For the past fortnight since the local election debacle I have been running a Poll on who should lead the Labour Party into the next general election. Gordon Brown was of course included in the shortlist, but the results show that, however much support he retains among Labour Party members, readers of this blog at any rate are less than enthused by his leadership.

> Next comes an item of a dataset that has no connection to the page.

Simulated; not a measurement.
{"formula": "BaCu2V2O8", "space_group": "I-42d", "property": "magnetic ground state among collinear orders", "method": {"name": "r²SCAN+U (U = 3 eV on Cu and 1 eV on V)", "program": "dft", "known_error": "It can choose the wrong order, or give one to a crystal that really has none, and on three antiferromagnets of divalent Cu in our tests, r²SCAN with a U made the strongest coupling 1.3 to 1.9 times the measured one. Its competing phases and elements may have used one too. Put on one zero, their energies agreed within 0.13 meV per atom in nine of ten, but about one magnetic run in fifty ended in another state."}, "notes": ["The moments are spins alone, and a site's is that within a sphere whose radius is about 0.4 of its atom's shortest bond.", "A label such as O2 counts that element's sites, in the structure's order.", "In our tests on ten oxides and oxychlorides of divalent Cu, the gap in r²SCAN with a U missed measured ones by 0.4 eV on average, and was from 1.0 too narrow to 0.4 too wide."], "caution": "Some of these results are doubtful; see the notes after them.", "structure": {"cell": {"a": 12.819, "c": 8.121}, "sites": [["Ba", "4a", 0, 0, 0], ["Ba", "4b", 0, 0, 0.5], ["Cu", "16e", 0.1583, 0.1755, 0.2564], ["V", "8d", 0.4461, 0.25, 0.125], ["V", "8d", 0.9028, 0.25, 0.125], ["O", "16e", 0.0199, 0.6628, 0.0322], ["O", "16e", 0.0226, 0.6599, 0.5246], ["O", "16e", 0.1304, 0.1825, 0.4895], ["O", "16e", 0.172, 0.677, 0.268]], "relaxed_in": "r²SCAN+U (U = 3 eV on Cu and 1 eV on V)", "starting_structure": "a measured one from the Crystallography Open Database"}, "values": {"magnetic_order": "antiferromagnetic", "kind_of_order_is_decided_in_this_method": true, "net_moment_μB_per_formula_unit": 0.0, "site_moments_μB": {"Cu": [0.71, -0.71], "O2": [0.04, -0.04], "O3": [0.05, -0.05], "O4": [0.09, -0.09]}, "list_of_orders": [{"order": "spins opposed in none of the Cu–Cu pairs at 2.86 Å, all at 3.04 Å, half at 5.19 Å and none at 6.06 Å", "energy_meV_per_magnetic_atom": -12.9}, {"order": "the ground state's order (spins opposed in none of the Cu–Cu pairs at 2.86 Å, all at 3.04 Å, half at 5.19 Å and all at 6.06 Å)", "energy_meV_per_magnetic_atom": -12.9}, {"order": "spins opposed in half of the Cu–Cu pairs at 2.86 Å, all at 3.04 Å, half at 5.19 Å and half at 6.06 Å", "energy_meV_per_magnetic_atom": -11.2}, {"order": "spins opposed in all of the Cu–Cu pairs at 2.86 Å, all at 3.04 Å, none at 5.19 Å and none at 6.06 Å", "energy_meV_per_magnetic_atom": -9.8}, {"order": "parallel spins", "energy_meV_per_magnetic_atom": 0}]}, "ground_state": {"method": "r²SCAN+U", "program": "dft", "energy_above_hull_meV_per_atom": 0}, "notes_on_the_results": {"notes": ["By their coarse meshes of k-points, the list's energies can be several meV off.", "Spins are parallel out to 2.86 Å, and opposed in all of the Cu–Cu pairs at 3.04 Å.", "This is the lowest state found from 32 collinear starts. The list's distances and energies, per Cu, are from rougher runs with fewer k-points, on the structure relaxed from parallel spins. With the full k-points, and relaxed only where that promised a gain, this state lies 12.9 meV per Cu below parallel spins. Relaxing this order promised next to no gain, so its structure is the one to which the parallel start relaxed. The list leaves out further states, from −9.6 up.", "The electrons with a U may settle in several states, and this is the lowest that a search found in this cell."]}}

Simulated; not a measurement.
{"formula": "TlCoFe2Br8", "space_group": "P1", "property": "Bader charges", "method": {"name": "r²SCAN+U+rVV10 (U = 2.3 eV on Co and 2.5 eV on Fe), with Bader's analysis of the density", "program": "our DFT code", "known_error": "In our tests on over 100 crystals, our DFT code's and VASP's mean charges of an element differed by 0.01 e in the median, and by about 0.3 e at most, in perchlorates, where our DFT code's match a calculation with all the electrons."}, "notes": ["Sites are numbered by element in the order of the structure's list, and are given only where an element's atoms differ by 0.05 e or more.", "A Bader charge is not an oxidation state: in a salt it's usually smaller, and in an alloy it also counts how the atoms share the space.", "Our own script averages the atoms' charges, and gives any maximum of the density on a bond between two like atoms of a non-metal or metalloid to those atoms.", "The values leave out spin–orbit coupling.", "The remaining notes are on the crystal's structure and ground state.", "In our tests on five chlorides and bromides, the gap in r²SCAN with a U was up to 1.5 eV too narrow.", "r²SCAN+U+rVV10 can choose the wrong magnetic order, or give one to a crystal that really has none.", "With a U, an order of the d orbitals can distort a crystal far more than it really does."], "caution": "The crystal's structure or ground state is in some doubt; see the notes after the results.", "values": {"mean_charges_e": {"Tl": 0.73, "Co": 1.14, "Fe": 1.31, "Br": -0.56}, "charges_of_unlike_sites_e": {"Fe1": 1.21, "Fe2": 1.42, "Br1": -0.53, "Br2": -0.58, "Br3": -0.61, "Br4": -0.63, "Br5": -0.5, "Br6": -0.53, "Br7": -0.5, "Br8": -0.61}, "mean_basin_volumes_Å3": {"Tl": 33.9, "Co": 11.7, "Fe": 13.5, "Br": 35.4}}, "structure": {"cell": {"a": 6.427, "b": 6.468, "c": 9.356, "alpha": 83.37, "beta": 84.04, "gamma": 70.02}, "sites": [["Tl", "1a", 0, 0, 0], ["Co", "1a", 0.0162, 0.9589, 0.4781], ["Fe", "1a", 0.3786, 0.3281, 0.2683], ["Fe", "1a", 0.6195, 0.5623, 0.6956], ["Br", "1a", 0.2251, 0.6844, 0.6947], ["Br", "1a", 0.2454, 0.1946, 0.5021], ["Br", "1a", 0.2703, 0.7393, 0.2788], ["Br", "1a", 0.3468, 0.2488, 0.029], ["Br", "1a", 0.7149, 0.6278, 0.9144], ["Br", "1a", 0.7319, 0.1719, 0.6873], ["Br", "1a", 0.7648, 0.7153, 0.4832], ["Br", "1a", 0.7915, 0.2377, 0.2842]], "relaxed_in": "r²SCAN+U+rVV10 (U = 2.3 eV on Co and 2.5 eV on Fe)", "starting_structure": "a calculated one from the Alexandria database"}, "ground_state": {"method": "r²SCAN+U+rVV10", "program": "our DFT code", "energy_above_hull_meV_per_atom": 80, "magnetic_order": "ferrimagnetic", "kind_of_order_is_decided_in_this_method": false}, "notes_on_the_results": {"notes": ["The remaining notes are on the crystal's structure and ground state.", "The crystal's relaxation began in space group C2/m with 12 atoms in the primitive cell, and didn't keep that symmetry.", "The magnetic order is undecided, since the lowest states are too close to rank with confidence."]}, "run_times": {"this_property": ["Our DFT code, r²SCAN+U+rVV10 single point with Bader charges (12 atoms, 120 k-points, spin-polarised): 49 s on 16 vCPUs (AMD EPYC)."]}}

Although Brown topped the poll with 20pc of the vote, four out of five of those who took part backed other candidates, with Jack Straw and Jon Cruddas the next most favoured. Furthermore there are strong suggestions that some of those who want to keep Brown in place were Tories - there was a surge of votes for the Prime Minister after my commentary piece last weekend was linked to by Guido Fawkes, sending traffic temporarily through the roof.
The full results were:
Gordon Brown 20%
Jack Straw 15%
Jon Cruddas 14%
David Miliband 13%
Alan Johnson 11%
John McDonnell 7%
Ed Balls 6%
Hilary Benn 6%
John Denham 5%
Alan Milburn 2%
Since the poll began Gordon has obviously launched a fairly determined fightback with this week's emergency Budget and draft Queen's Speech, and I'll be saying a bit more about the potential impact of this in my weekly column which will be on here from tomorrow morning.

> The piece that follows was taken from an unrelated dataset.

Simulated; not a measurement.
{"series": "Adsorption of HfCl4 on rutile TiO₂(110)", "what_changes": "how the surface is ended", "about": "These values are gathered from the members' own records, and the series may have further members that aren't given here. A pair of members is compared in the methods that have both. The methods disagree on it if two put it in opposite orders, each by more than any stated margin, and it's otherwise too close to tell if one is within that margin. Signs are counted likewise. A percentage is null where the mean size is within the margin. Agreement between methods doesn't show that they're right.", "quantities": [{"quantity": "adsorption energy, in eV", "methods_and_checks": ["Plane-wave PAW DFT, with one adsorbate in a periodic slab's cell. A learned potential proposed the poses, r²SCAN+rVV10 relaxed the best, and the other functionals took its lowest structure, which they relaxed again on metals and left as it was elsewhere, so another form may be lower in them. Each value is for the lowest structure found in which the adsorbate stays whole, counted from the clean slab and the free adsorbate, and is negative for binding. A member that reacted in every start has no such value, and is missing. Reactions weren't searched for and no barrier was calculated, so a member with no remark on a lower product may be only metastable too. Members can also differ in their cell, as each one's coverage shows, and unlike surfaces in their slab's thickness and in how fully they're ended."], "members": [{"member": "bare rutile TiO₂(110)", "note": "0.9 per nm²; Hf bonded to the surface's O at 2.07 Å; the search also met a lower product of a reaction, at -3.15 eV in r²SCAN+rVV10; its class is unchecked against measurements", "r²SCAN+rVV10": -2.22, "rev-vdW-DF2": -1.8, "RPBE-D3": -1.48, "HSE06-D3": -2.52, "ωB97M-V": -2.36}, {"member": "chlorinated rutile TiO₂(110), with 2.6 terminal Cl and 2.6 bridging Cl per nm²", "note": "0.9 per nm²; Cl bonded to the surface's Ti at 2.38 Å; its class is unchecked against measurements", "r²SCAN+rVV10": -1.06, "rev-vdW-DF2": -0.81, "RPBE-D3": -0.55, "HSE06-D3": -1.33, "ωB97M-V": -1.13}, {"member": "fluorinated rutile TiO₂(110), with 5.2 terminal F and 5.2 bridging F per nm²", "note": "0.9 per nm²; Cl bonded to the surface's Ti at 2.48 Å; counted from a metastable form of the clean slab; its class is unchecked against measurements", "r²SCAN+rVV10": -0.72, "rev-vdW-DF2": -0.42, "RPBE-D3": -0.17, "HSE06-D3": -0.8, "ωB97M-V": -0.7}], "agreement": {"margin": 0.05, "all methods": {"on_each_member's_sign": {"agree": 3, "disagree": 0}, "on_each_pair's_order": {"agree": 3, "disagree": 0}}, "rev-vdW-DF2 against r²SCAN+rVV10": {"on_each_member's_sign": {"agree": 3, "disagree": 0}, "on_each_pair's_order": {"agree": 3, "disagree": 0}, "mean_difference": 0.323, "mean_absolute_difference_as_percent_of_the_mean_size": 24.3, "mean_absolute_difference_in_changes_between_members_as_percent_of_their_mean_size": 11.3}, "RPBE-D3 against r²SCAN+rVV10": {"on_each_member's_sign": {"agree": 3, "disagree": 0}, "on_each_pair's_order": {"agree": 3, "disagree": 0}, "mean_difference": 0.6, "mean_absolute_difference_as_percent_of_the_mean_size": 45.0, "mean_absolute_difference_in_changes_between_members_as_percent_of_their_mean_size": 15.3}, "HSE06-D3 against r²SCAN+rVV10": {"on_each_member's_sign": {"agree": 3, "disagree": 0}, "on_each_pair's_order": {"agree": 3, "disagree": 0}, "mean_difference": -0.217, "mean_absolute_difference_as_percent_of_the_mean_size": 16.2, "mean_absolute_difference_in_changes_between_members_as_percent_of_their_mean_size": 14.7}, "ωB97M-V against r²SCAN+rVV10": {"on_each_member's_sign": {"agree": 3, "disagree": 0}, "on_each_pair's_order": {"agree": 3, "disagree": 0}, "mean_difference": -0.0633, "mean_absolute_difference_as_percent_of_the_mean_size": 5.7, "mean_absolute_difference_in_changes_between_members_as_percent_of_their_mean_size": 10.7}}}]}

One name I didn't include in the list was James Purnell, mainly because I view him as an incurable lightweight. However Fraser Nelson of the Spectator, who knows more about these things than I do, has since penned this piece arguing that Purnell, not David Miliband, is now the great hope of the Blairite faction.
I was in London yesterday and read a scandalous piece in the Standard's Londoner's Diary suggesting the Speccie has turned against Miliband because its editor Matthew d'Ancona's wife Sarah, who is Miliband's special adviser, has left him. This is so outrageous that it either has to be (a) true or (b) a particularly unfortunate case of a journalist putting two and two together and making seventeen.
3 comments:
With great respect to Fraser Nelson, your own instincts about Purnell are absolutely spot-on.
While Derek Mapp is far from a disinterested observer on the subject of Purnell, his description of him as a 'greasy pole-climber' is pretty much all there is to it. There is no great philosophical depth and a long track-record of over-titled under-achievement in the public sector.
Purnell is ambitious, without doubt, and more than capable of the modern ministrial trait of confronting all the evidence head-on and still concluding he was right in the first place.
A true giant? Well, a little bit taller than a grande latte, anyway...
I voted for Gordon. He's a titan.
I'm neither a fan of the Labour Party or of Gordon Brown, but if you were to ask me who would be the best candidate to lead the Labour Party at the next election - if Brown were to fall under a bus - it would have to be Alan Johnson.
AJ not winning the Deputy Leadership could have been the best thing ever to happen to him.